Is this the only gender story worth reporting on?
If the ABC was on the lookout for a gender-identity news story in early December, they would have needed to go no further than the concerns being raised by ‘gender-affirming’ GPs about whether their insurer Avanti will cover them for the practice of ‘GP-led’ hormone prescribing for minors without the precaution of input from a multi-disciplinary team of specialists; or Senator Claire Chandler’s call for investigation into the practice of transgender-identifying girls and young women being given taxpayer-funded testosterone as if they suffer from a ‘testicular disorder’. Instead, the ABC ignored both developments.
The ABC’s practice of considering it beneath their dignity to take any notice of opposition to gender-identity ideology is increasingly coming back to bite them on the bum, as Patricia Karvelas discovered on RN Breakfast when a Gaza Dad ran rings round her in an interview that strayed into the nature of the Canadian education system. And the ABC’s practice of running puff pieces like ‘When Max affirmed …’ just makes them look silly and lacking in the discernment skills to be expected of a four-year-old.
Shoulda paid attention to Sesame Street.
Update!
AUGUST 2024
The New Sheriff in Town
Kim Williams, the new(ish) Chair of the ABC, has given the staff a roasting for giving ‘lifestyle stories’ too much prominence on the ABC’s news website at the expense of hard news. At a large staff briefing in late July, he read out a list of the top 10 stories on the ABC News homepage on a random day, and described it as ‘an idiosyncratic selection of story priorities’. He also stated that ‘audiences are down across the board, and that is something we need to address.’

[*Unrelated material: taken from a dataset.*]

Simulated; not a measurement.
{"material": "amorphous Ga₀.₈Nb₀.₂O₁.₇ on GaN", "family": "amorphous insulators on GaN and silicon carbide", "design": {"channel": "GaN", "host": "Ga", "guest": "Nb", "share": 0.2, "nitrogen": 0}, "what": "one periodic stack of amorphous Ga₀.₈Nb₀.₂O₁.₇ and GaN(0001), with two interfaces", "formula": "Ga157Nb9H18N120O87", "method": "Quenched from the melt with the learned potential PET-MAD, and partly relaxed in r²SCAN with the channel's inner planes held. The barriers use this stack's line-up, HSE06 edges for the channel, and dielectric-dependent PBE0 edges for the vibrating glass. The channel is two mirrored halves, whose backs are capped with hydrogen and face each other across a gap.", "check_against_measurements": {"summary": "Barriers for holes were compared with 18 photoemission values from three groups, mostly of simple oxides on GaN. A change of insulator within one group's values was 0.63 eV off, against 1.03 eV for predicting no change, but among the metal oxides alone it was hardly better than predicting no change. Barriers for electrons failed the same check (1.6 eV off, no better than no change), and oxynitrides, the interface's own dipole and the other properties are unchecked.", "properties": {"barrier for holes": {"bar": "missed, with an error in a change of 0.63 eV, where 0.5 was allowed and predicting no change gives 1.03", "least_change_taken_as_resolved": "0.65 eV"}}, "failed": {"barrier for electrons": "an error in a change of 1.63 eV, against a bar of 0.50 and 1.60 for predicting no change"}}, "known_limit": "Against 12 measured cases on GaN and SiC, ten of this method's conduction edges were within about 0.8 eV, as often high as low. MgO's was about 3 eV too low, and that of an oxide of Al and Ti 1.5 eV too high. So a change in the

We’re glad he’s noticed, but we don’t think he’s quite put his finger on a major source of news homepage pollution
and viewer/listener/reader dissatisfaction.

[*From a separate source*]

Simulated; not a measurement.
{"formula": "Sc3Zn2Al2", "space_group": "C2/m", "property": "plasma frequency and Fermi velocity", "method": {"name": "r²SCAN", "program": "The DFT code and BoltzTraP2 26.3.1", "known_error": "In our tests on 28 metals, its plasma frequencies missed the measured ones by 13% in the median and were mostly too high, most of all in the magnets Fe and FeSn, at 1.7 and 2.6 times the measured."}, "notes": ["BoltzTraP2 interpolated the bands from 473 irreducible k-points. The sums over the Fermi surface are at 300 K, without spin–orbit coupling. The plasma frequency is Drude's, unscreened. All electrons are taken to have one mean free path λ, which isn't calculated. Correlations that make electrons heavier are left out."], "values": {"plasma_frequency_eV": 2.81, "rms_fermi_velocity_1e5_m_per_s": 3.79, "resistivity_times_mean_free_path_1e-16_ohm_m2": 24.7, "lowest_plasma_frequency_eV": 2.57, "highest_plasma_frequency_eV": 3.01, "resistivity_times_mean_free_path_along_best_axis_1e-16_ohm_m2": 21.8, "resistivity_times_mean_free_path_along_worst_axis_1e-16_ohm_m2": 31.1}, "structure": {"cell": {"a": 9.608, "b": 4.508, "c": 5.92, "beta": 94.91}, "sites": [["Sc", "2a", 0, 0, 0], ["Sc", "4i", 0.3787, 0, 0.2945], ["Zn", "4i", 0.1157, 0, 0.4378], ["Al", "4i", 0.3147, 0, 0.7972]], "relaxed_in": "r²SCAN", "starting_structure": "a calculated one from the Alexandria database"}, "ground_state": {"method": "r²SCAN", "program": "dft", "energy_above_hull_meV_per_atom": 68, "magnetic_order": "none"}, "notes_on_the_results": {"notes": ["The plasma frequency is 3.01 eV normal to the bc plane, 2.82 along c and 2.57 along b, with a root mean square of 2.81. On their own k-mesh, these sums have 0.38 states per eV and atom at the Fermi level.", "The resistivity times λ is 21.8 × 10⁻¹⁶ Ω m² at 2° from [101], 23.0 at 26° from c and 31.1 along b, with a harmonic mean of 24.7."]}, "run_times": {"this_property": ["r²SCAN single point with band energies, 3 runs (7 atoms, 384 k-points): from 8 s (bands at 168 k-points) to 11 s (bands at 473 k-points) on 16 vCPUs (AMD EPYC), summing to 28 s.", "BoltzTraP2, band interpolation and Boltzmann transport, 2 runs (7 atoms, 4 bands): 4 s (168 irreducible k-points) and 4 s (473 irreducible k-points) on 4 vCPUs (AMD EPYC).", "Together these used 8.0 vCPU-minutes."]}}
change. Against internal photoemission, the conduction edges of insulators other than silica lay 0.5 eV too low on silicon, on average, and 0.5 eV too high on germanium. Barriers for holes were 0.7 eV too high on average, and Al₂O₃'s and HfO₂'s on silicon 0.9 to 2.3 eV too high. Nine of the alloy channels weren't compared, SiGe among them. The channel's gap, which the barrier for electrons subtracts, is unchecked, as are the density, the permittivity and the bonds.", "properties": {}}, "caveats": ["The potential feels no long-range field, and it sets where the ions near the interface end up, and so the interface's dipole. Melting eight pairs again in r²SCAN moved their mean barriers by up to 0.7 eV, and the standard errors leave that out.", "A stack has a gap if r²SCAN gives it over 0.3 eV at its one k-point. The others are averaged in, and the mean is unsound if they are the majority.", "By our own rule, a cell is partly crystallised if its cations' strongest Bragg peak is over half a perfect crystal's. Glassy ones have 0.15 to 0.4 of it, and some lie between.", "The hybrid's gaps of these glasses can miss those of real films by about 2 eV either way. Silica's is 9.9 eV against a measured 8.9 (Afanas'ev and Stesmans, 2000)."], "this_stack": {"electron_barrier_ev": 1.641, "hole_barrier_ev": 3.22, "r2scan_gap_at_one_k_point_ev": 1.156}, "mean_of_all_stacks": {"electron_barrier_ev": 1.338, "hole_barrier_ev": 3.524, "percent_with_a_gap": 100.0}, "partly_crystallised": false, "strongest_bragg_peak_of_the_cations": 0.289, "mean_atom_of_the_channel_faces": {"bonds_to_insulator_anions": 2.125, "bonds_to_insulator_cations": 0.0, "bonds_along_the_face": 0.0, "share_with_under_four_bonds": 0.0}, "largest_force_left_ev_angstrom": 0.108, "quench_ps": 14.4, "structure_from_learned_potential": {"lattice_angstrom": [[11.229, 0.0, 0.0], [0.0, 11.229, 0.0], [0.0, 0.0, 32.232]], "sites_fractional": [["Ge", 0.0303, 0.0083, 0.431], ["Ge", 0.2315, 0.2352, 0.434], ["Ge", 0.0186, 0.5258, 0.4307], ["Ge", 0.2348, 0.725, 0.4501], ["Ge", 0.5203, 0.0181, 0.426], ["Ge", 0.7278, 0.2368, 0.4381], ["Ge", 0.5358, 0.5338, 0.436], ["Ge", 0.7426, 0.7496, 0.4287], ["Ge", 0.3695, 0.1286, 0.3889], ["Ge", 0.374, 0.6297, 0.396], ["Ge", 0.8739, 0.1248, 0.3947], ["Ge", 0.8801, 0.6313, 0.3875], ["Si", 0.1316, 0.3826, 0.3914], ["Si", 0.1417, 0.8634, 0.3916], ["Si", 0.6318, 0.3824, 0.3929], ["Si", 0.6318, 0.8813, 0.3852], ["Si", 0.2488, 0.9964, 0.3483], ["Si", 0.2555, 0.5031, 0.3498], ["Si", 0.7562, 0.0051, 0.3473], ["Si", 0.7526, 0.5006, 0.3487], ["Ge", 0.0015, 0.2546, 0.3505], ["Ge", 0.0069, 0.7584, 0.3474], ["Ge", 0.504, 0.2574, 0.3496], ["Ge", 0.4978, 0.7519, 0.349], ["Ge", 0.1264, 0.1236, 0.3048], ["Ge", 0.3736, 0.3764, 0.3048], ["Ge", 0.1264, 0.6236, 0.3048], ["Ge", 0.3736, 0.8764, 0.3048], ["Ge", 0.6264, 0.1236, 0.3048], ["Ge", 0.8736, 0.3764, 0.3048], ["Ge", 0.6264, 0.6236, 0.3048], ["Ge", 0.8736, 0.8764, 0.3048], ["Ge", 0.0014, 0.9986, 0.2603], ["Ge", 0.2486, 0.2514, 0.2603], ["Ge", 0.0014, 0.4986, 0.2603], ["Ge", 0.2486, 0.7514, 0.2603], ["Ge", 0.5014, 0.9986, 0.2603], ["Ge", 0.7486, 0.2514, 0.2603], ["Ge", 0.5014, 0.4986, 0.2603], ["Ge", 0.7486, 0.7514, 0.2603], ["Ge", 0.3736, 0.1236,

Kim: If the ABC got out of ACON – the way the BBC got out of Stonewall – that’d considerably lessen the amount of gender-identity propaganda – such as ‘When Max affirmed …’ – being plonked as ‘lifestyle stories’ onto the news page and other output, and would bring back the average punters who got tired of having to brace themselves to put up with trans-extremist nonsense when all they wanted to do was watch, listen to, or read the news.